Ryan Williams suggests a new approach to Supreme Court plurality precedent that promises to constrain lower courts’ decision-making while identifying a domain of bounded discretion in which they remain free to work through unanswered questions. “Questioning Marks: Plurality Decisions and Precedential Constraint” appeared in Stanford Law Review.
Diane Ring, in her Brigham Young University Law Review article “Developing Countries in an Age of Transparency and Disclosure,” explores the impact of transparency and disclosure trends from the perspective of developing countries, highlights benefits and risks, and identifies factors that will determine whether participating in the initiatives will be helpful or harmful.
David Olson published “Removing the Troll from the Thicket” in Florida Law Review in which he proposes a solution to the abuse of large patent portfolios by “patent trolls” and firms that commercialize patents.
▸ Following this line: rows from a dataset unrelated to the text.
Calculated properties

Q: What does TM give for Ti2Si2O7 (C2/m)?
A: The D(E) averaged from about 0.4 eV below to about 0.4 eV above E_F is 0.309 states/eV per atom, the electron spin polarization in an energy window around E_F is 82.62 % and the highest spin moment of any atom is 0.849 Bohr magnetons.

Task: estimate the rSCAN result for Al₂Pt₂RuCoTi₂ (C222).
Answer: D(E) averaged from about 0.4 eV below to about 0.4 eV above E_F 0.418 states/eV per atom, electron spin polarization in an energy window around E_F 7.34 % and highest spin moment of any atom 1.620 Bohr magnetons

Q: What does HSE06 give for Pt₅Pd₃ (Amm2)?
A: The D(E) averaged from about 0.4 eV below to about 0.4 eV above E_F is 1.091 states/eV per atom and the maximum zone-centre phonon frequency ω_max of the modelled cell is 228.6 cm^-1.

Task: estimate the r2SCAN+D3(BJ) result for Pt₂NbTaS₆Se₂ (Cm) (-3% biaxial strain in the (001) plane).
Answer: D(E) averaged from about 0.4 eV below to about 0.4 eV above E_F 0.349 states/eV per atom, E_strain 12.42 meV per atom and average in-plane stress (σ_xx + σ_yy)/2 (tensile > 0) -3.652 GPa

Task: estimate the vdW-DF3-opt1 result for MoTi₃ (Imma).
Answer: D(E) averaged from about 0.4 eV below to about 0.4 eV above E_F 1.418 states/eV per atom

Q: What does HSE06 give for WHfSi (P4/nmm)?
A: The D(E) averaged from about 0.4 eV below to about 0.4 eV above E_F is 0.447 states/eV per atom and the maximum zone-centre phonon frequency ω_max of the modelled cell is 377.1 cm^-1.

Q: What does PBEsol give for Al₃CuTi₂ (P2/m)?
A: The D(E) averaged from about 0.4 eV below to about 0.4 eV above E_F is 0.529 states/eV per atom and the maximum zone-centre phonon frequency ω_max of the modelled cell is 392.8 cm^-1.

Q: What does r2SCAN+rVV10 give for Cu3Rh (Immm)?
A: The D(E) averaged from about 0.4 eV below to about 0.4 eV above E_F is 0.790 states/eV per atom.

Task: estimate the r2SCAN+D3(BJ)-ATM result for Sc5P4As (Immm).
Answer: D(E) averaged from about 0.4 eV below to about 0.4 eV above E_F 0.115 states/eV per atom

Q: What does LDA give for SnHf₂Se₅Te (Cm)?
A: The D(E) averaged from about 0.4 eV below to about 0.4 eV above E_F is 0.229 states/eV per atom.

Task: estimate the r2SCAN+rVV10 result for MoGeO₂ (C2/m) (remark: doubtful).
Answer: D(E) averaged from about 0.4 eV below to about 0.4 eV above E_F 0.345 states/eV per atom

Q: What does LDA give for VNbTi₄Si₄ (P4/m)?
A: The D(E) averaged from about 0.4 eV below to about 0.4 eV above E_F is 0.588 states/eV per atom.

Task: estimate the HSE06 result for SnGaPd (F4̄3m).
Answer: D(E) averaged from about 0.4 eV below to about 0.4 eV above E_F 0.310 states/eV per atom and maximum zone-centre phonon frequency ω_max of the modelled cell 180.2 cm^-1

Task: estimate the PBEsol result for In5GaS8 (I-4) (at 2 GPa).
Answer: D(E) averaged from about 0.4 eV below to about 0.4 eV above E_F 0.229 states/eV per atom

Task: estimate the PBEsol result for Ni₂ZrSi₂ (Fmmm).
Answer: D(E) averaged from about 0.4 eV below to about 0.4 eV above E_F 0.607 states/eV per atom

Task: estimate the PBEsol result for MoNbW₈ (P1̄).
Answer: D(E) averaged from about 0.4 eV below to about 0.4 eV above E_F 0.463 states/eV per atom, G_Hill 146.0 GPa, modulus of elasticity (Hill average) 377.7 GPa, maximum zone-centre phonon frequency ω_max of the modelled cell 273.0 cm^-1, E_mix (ref. W₄Mo and W₄Nb, both I4/m) -2.376 meV per atom and ν (Hill average) 0.293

Computed values

beta-silicon nitride (P6_3/m, no. 176), N self-interstitial, charge +1, C1 symmetry, local vibrational mode: the highest of 2, mainly a stretch of N-N | DFT-r2SCAN (remark: the structure may be metastable in r2SCAN) | isotopic shift in harmonic frequency on replacing the defect's ¹⁴N with ¹⁵N: -27.3 cm⁻¹ | change in harmonic vibrational wavenumber when one ¹⁴N lying 1.25 Å from the defect's nitrogen is replaced by ¹⁵N: -27.2 cm⁻¹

He argues that multiplying patent maintenance fees based on the size of a portfolio would incentivize holders to determine the patents’ value and let low-value patents lapse.
Mark Brodin (with Subrin, Minow, Main, and Lahav) published the fifth edition of Civil Procedure: Doctrine, Practice, and Content. An all-in-one learning solution, the textbook is widely used and respected for its well-written introduction, its cases, and its clear explanations of the doctrine, supported by comments that deepen students’ understanding of key concepts.